French government to face no-confidence vote over pension age rise

The French government will face a no-confidence vote on Monday, as MPs said they feared for their safety, strike action intensified and police banned demonstrators from parts of central Paris after Emmanuel Macron’s decision to push through an unpopular rise in the pension age without a parliament vote.

Opposition politicians have filed two no-confidence motions in protest at the government using controversial executive powers to raise the state pension age from 62 to 64.

The French president decided last week that the government should use article 49.3 of the constitution to bypass parliament, because he feared it could not garner enough votes for the pension changes.

Related: Why are pensions such a political flashpoint in France?

After two months of protests against the pensions changes and on-off strikes headed by a rare united front of all trade unions, anger continued to mount during the weekend, with demonstrations in many towns. More rail, air and school strikes are planned over the next week.

The two no-confidence motions are seen as unlikely to pass, as they would require an unprecedented grouping together of all the warring opposition parties.

There would have to be a united front across the political spectrum – from the radical left to Marine Le Pen’s far-right and Nicolas Sarkozy’s rightwing Les Républicains – in order to meet the high threshold of an absolute majority of 287 votes.

One motion was proposed by the centrist group, Liot, as a kind of multiparty no-confidence motion, co-signed by the Nupes alliance of parties on the left. Another no-confidence motion has been proposed by Le Pen’s far-right National Rally party, which has 88 MPs.

The only way a no-confidence vote would pass would be with the support of a large number of MPs from Les Républicains. But the party’s leader, Éric Ciotti, has ordered his MPs not to vote against the government on the grounds it could lead to “chaos”.

Ciotti’s constituency office in the southern city of Nice was ransacked at the weekend. Windows were broken and graffiti on the walls threatened riots unless he supported the no-confidence vote.

“They want through violence to put pressure on my vote on Monday. I will never yield to the new disciples of the Terror,” Ciotti wrote on Twitter.

Other MPs from Les Républicains party said they were receiving hundreds of threatening emails a day.

“It’s as if tomorrow they want to decapitate us,” said Frédérique Meunier from the Corrèze, telling BFMTV that the emails politicians were receiving amounted to harassment. The constituency offices of MPs from Macron’s centrist Renaissance party were also vandalised.

A poll in the Journal du Dimanche on Sunday showed Macron’s popularity has dropped to its lowest since the gilets jaunes anti-government protests four years ago.

As police brace for a week of unpredictable, spontaneous protests in cities and small towns across France, the mood of anger was likened to the start of the gilets jaunes protests, when demonstrators in small towns and the countryside congregated on roundabouts and at street protests. The protests were initially against fuel tax rises but evolved to encompass a wider lack of trust in the political system.

More than 160 people were arrested across France by the early hours of Sunday morning after the third consecutive night of street protests since the government pushed through the pensions changes.

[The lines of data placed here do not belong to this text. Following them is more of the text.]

Simulation summary

[r²SCAN] β-Si₃N₄ (P6₃/m), Oᵢ center, total spin moment of 0 μB in the 0 charge state and 1 μB in the -1 charge state (remark: one charge is never the lowest (negative U)): mass-weighted displacement ΔQ between the charge states (0/-1) = 2.51 amu^½ Å, largest displacement of an atom between the charge states (0/-1) = 0.43 Å
[r²SCAN] zinc-blende SiGe, Hg_Si center, chemically ordered alloy, total spin moment of 1 μ_B in the -1 charge state and 0 μ_B in the -2 charge state (remark: less sure for a partly filled level): mass-weighted displacement ΔQ between the charge states (-1/-2) = 1.19 amu^½ Å, largest displacement of an atom between the charge states (-1/-2) = 0.04 Å
[HISS] baddeleyite-type HfO₂, Taᵢ center, total spin moment of 0 μB in the +1 charge state and 1 μB in the 0 charge state: mass-weighted displacement ΔQ between the charge states (+1/0) = 5.98 amu^½ Å, largest displacement of an atom between the charge states (+1/0) = 0.47 Å
[HISS] diamond cubic Si, Sn_Si–Siᵢ center, total spin moment of 1 μB in the +1 charge state and 0 μB in the 0 charge state, with a metastable structure in the +1 charge state (remark: one charge is never the lowest (negative U); it has rearranged away from the named sites; the pair isn't bound at some charges): mass-weighted displacement ΔQ between the charge states (+1/0) = 9.08 amu^½ Å, largest displacement of an atom between the charge states (+1/0) = 1.29 Å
Calculated properties

Q: What does r2SCAN+rVV10 give for CrCl3 (R-3c)?
A: The net spin moment is 0.75 Bohr magnetons per atom.
As measured, CrCl3 (rhombohedral low-temperature phase, R-3) has a saturation moment per atom of 0.75 μB (in a saturating field, 2 K, magnetization).

Task: estimate the DFT-PBE result for CaSnGeF6 (Pmn21).
Answer: net spin moment 0.00 Bohr magnetons per atom

Task: estimate the DFT-r2SCAN result for MgZrPt2 (P4/mmm).
Answer: crystallographic density Dx 12.00 g/cc, formation energy with respect to competing phases 76 meV/atom, atomization energy per atom 5.67 eV/atom and DOS(EF) 0.52 per eV per atom

Q: What does DFT-PBE give for TlTe (I4/mcm)?
A: The E_form is -0.19 eV/atom.

Q: What does DFT-r2SCAN give for V4NiZnB4 (Pmm2)?
A: The crystallographic density Dx is 6.44 g/cc, the formation energy with respect to competing phases is 106 meV/atom, the atomization energy per atom is 5.64 eV/atom and the DOS(EF) is 0.55 per eV per atom.

Q: What does PBEsol, quasi-harmonic to first order give for PbMgO3 (R3c)?
A: The αL (directional mean, 300 K, PBEsol) is 9.0 ppm/K, the mean linear CTE (300–1000 K, PBEsol) is 10.8 ppm/K, the mode-averaged Grüneisen parameter at 300 K calculated with the PBEsol functional is 1.21 and the isochoric thermal pressure coefficient at 300 K calculated with the PBEsol functional is 3.29 MPa/K.

Q: What does DFT-PBE give for YNi4In (F-43m)?
A: The mean atomic volume is 14.7 Å³/atom.

Q: What does r2SCAN+U give for Sr2Fe2O5 (P4/mmm)?
A: The crystallographic density Dx is 5.20 g/cc and the formation energy with respect to competing phases is 34 meV/atom.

Computed values

[PBEsol] EuAgTeF (P4/nmm, tetragonal), in the unit cell of EuAgSeF: total magnetic moment per atom = 1.75 Bohr magnetons per atom
[TPSS] WPt2Ni (I4/mmm, tetragonal), in the unit cell of TaPt2Ni: total magnetic moment per atom = 0.00 Bohr magnetons per atom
Computed values

Within PBE+D3(BJ), MgCdZn2O4 (R3m) is found to have a mh* (harmonic average over directions) of 0.599 mₑ.
Within PBEsol+U, EuSiN2 (P3m1) is found to have a magnetic moment of 1.75 μB/atom.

Task: estimate the r2SCAN+D3(BJ) result for P substituting for S (site 1 of 4) in ZrTeS4 in Pmn21 (1 in 16).
Answer: substitution energy E$_{sub}$ 2.49 eV

Q: What does r2SCAN meta-GGA give for an In-for-Cd substitution in hexagonal lithium cadmium borate (1 of 6 replaced)?
A: The substitution energy E$_{sub}$ is 0.90 eV.

Q: What does r2SCAN meta-GGA give for an Ag-for-Au substitution in Au$_2$Pd$_9$Mn in P4/mmm (1 of 4 replaced)?
A: The substitution energy E$_{sub}$ is 0.11 eV.

Q: What does r2SCAN meta-GGA give for a Ba-for-Zr substitution in ferroelectric orthorhombic zirconia (1 of 16 replaced) (remark: doubtful: two programs disagree under PBEsol)?
A: The substitution energy E$_{sub}$ is 7.82 eV.

Task: estimate the r2SCAN meta-GGA result for Pb substituting for Mg in Mg2Pd3Sn3 in P63/mcm (1 in 8).
Answer: substitution energy E$_{sub}$ 1.50 eV

Task: estimate the DFT (PBEsol) result for an Au-for-Pd substitution in Pd$_3$Pt$_5$ in R-3m (1 of 12 replaced).
Answer: substitution energy E$_{sub}$ 0.21 eV

Q: What does DFT (PBEsol) give for a Br-for-At substitution in Ca$_2$SbAt in R-3m (1 of 7 replaced)?
A: The substitution energy E$_{sub}$ is -0.64 eV.

Task: estimate the PET-MAD-S 1.6 (machine-learned potential) result for Si substituting for Al in ZrNbAlC in P-3m1 (1 in 8).
Answer: substitution energy E$_{sub}$ -0.23 eV

Q: What does SOGGA11 give for a Si-for-Al substitution (site 8 of 15) in Al$_{13}$Co$_4$ in Pnnm (1 of 78 replaced) (remark: doubtful: it includes the strain energy of another functional's geometry)?
A: The substitution energy E$_{sub}$ is 0.80 eV.

Q: What does WC give for Al substituting for Co in CoPd3Si4 in Pm (1 in 4) (remark: doubtful: it includes the strain energy of another functional's geometry)?
A: The substitution energy E$_{sub}$ is 1.83 eV.

Task: estimate the r2SCAN+SOC result for a Bi-for-Ca substitution in ordered Sr$_{0.5}$Ca$_{0.5}$NbO$_3$ in I-42m (1 of 4 replaced).
Answer: substitution energy E$_{sub}$ 5.21 eV

Task: estimate the MS1 result for an In-for-Tl substitution in Tl$_2$TeCl$_2$Br$_4$ in C2/m (1 of 8 replaced) (remark: doubtful: it includes the strain energy of another functional's geometry).
Answer: substitution energy E$_{sub}$ 0.56 eV

Q: What does SevenNet-0 (machine-learned potential) give for a Pb-for-Bi substitution in BiCu$_2$O$_4$ in C2/c (1 of 4 replaced)?
A: The substitution energy E$_{sub}$ is 0.76 eV.

Q: What does r2SCAN+rVV10 give for a Cr-for-vanadium substitution (site 2 of 2) in InV$_4$C$_2$As in P-6m2 (1 of 16 replaced)?
A: The substitution energy E$_{sub}$ is 1.23 eV.

Task: estimate the r2SCAN+SOC result for Cd substituting for Sb in BaCuSbSe3 in P-1 (1 in 6) (remark: doubtful: it includes the strain energy of another functional's geometry).
Answer: substitution energy E$_{sub}$ -1.06 eV

Task: estimate the r2SCAN meta-GGA result for a Cl-for-S substitution (site 2 of 3) in AlPS$_3$Se in P1 (1 of 18 replaced).
Answer: substitution energy E$_{sub}$ 0.06 eV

AlN (P63mc), wurtzite, equibiaxial tensile strain in the (11-20) plane, out-of-plane stress relaxed / r²SCAN / length of the most stretched Al–N bond at 10% biaxial strain: 2.046 angstrom / length of the most stretched Al–N bond at 12% biaxial strain: 2.091 angstrom / length of the most stretched Al–N bond at 14% biaxial strain: 2.143 angstrom / length of the most stretched Al–N bond at 16% biaxial strain: 2.222 angstrom / length of the most stretched Al–N bond at 18% biaxial strain: 2.281 angstrom / length of the most stretched Al–N bond at 20% biaxial strain: 3.380 angstrom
## MnRuRhGe [F-43m]
DFT-r2SCAN results
formation energy: -0.4 eV/atom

At the r²SCAN level, fluorite CdF2 (Fm-3m) (on the lattice of CaF2) (remark: without LO-TO splitting) shows an ω_max(Γ) of 297 cm^-1. Experimentally, unstrained CdF2 (Fm-3m) has a highest zone-centre phonon of 315 cm⁻¹ (300 K, Raman scattering). At the GGA-PBEsol level, SnOS (P213) (remark: without LO-TO splitting) shows an ω_max(Γ) of 518 cm^-1.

Police used tear gas in Paris as bins were set alight and there were clashes with demonstrators in Bordeaux and Nantes. Several people were arrested in Lyon after police said “groups of violent individuals” triggered clashes.

Paris police authorities continued to ban demonstrators gathering at the Place de la Concorde opposite parliament after clashes with protesters last week.

“The reform must be implemented,” the economy minister, Bruno Le Maire, told Le Parisien newspaper. He said there was a right to demonstrate but “violence cannot be tolerated”.

A rare alliance of France’s main trade unions will continue to mobilise to try to force a U-turn on the pensions changes. A day of nationwide industrial action, which will affect trains, air travel and schools, is scheduled for Thursday.

Strike action was stepped up at the weekend, with refinery shut-downs and petrol queues beginning in the south, even though authorities said supplies were high enough to avoid shortages. Philippe Martinez from the leftwing CGT trade union urged bin workers in Paris to continue their two-week-long refuse strike, which has left more than 10,000 tonnes of garbage piling up across across half of Paris neighbourhoods.

One key concern was the crucial baccalauréat exams for high-school leavers, which begin on Monday just as teachers’ unions called for strikes. Supervision of the exams could be affected if staff strike. Martinez said it was important that the exams took place in “good conditions”. Laurent Berger of the moderate CFDT union said the exams must not be perturbed as high school students were already under a lot of stress.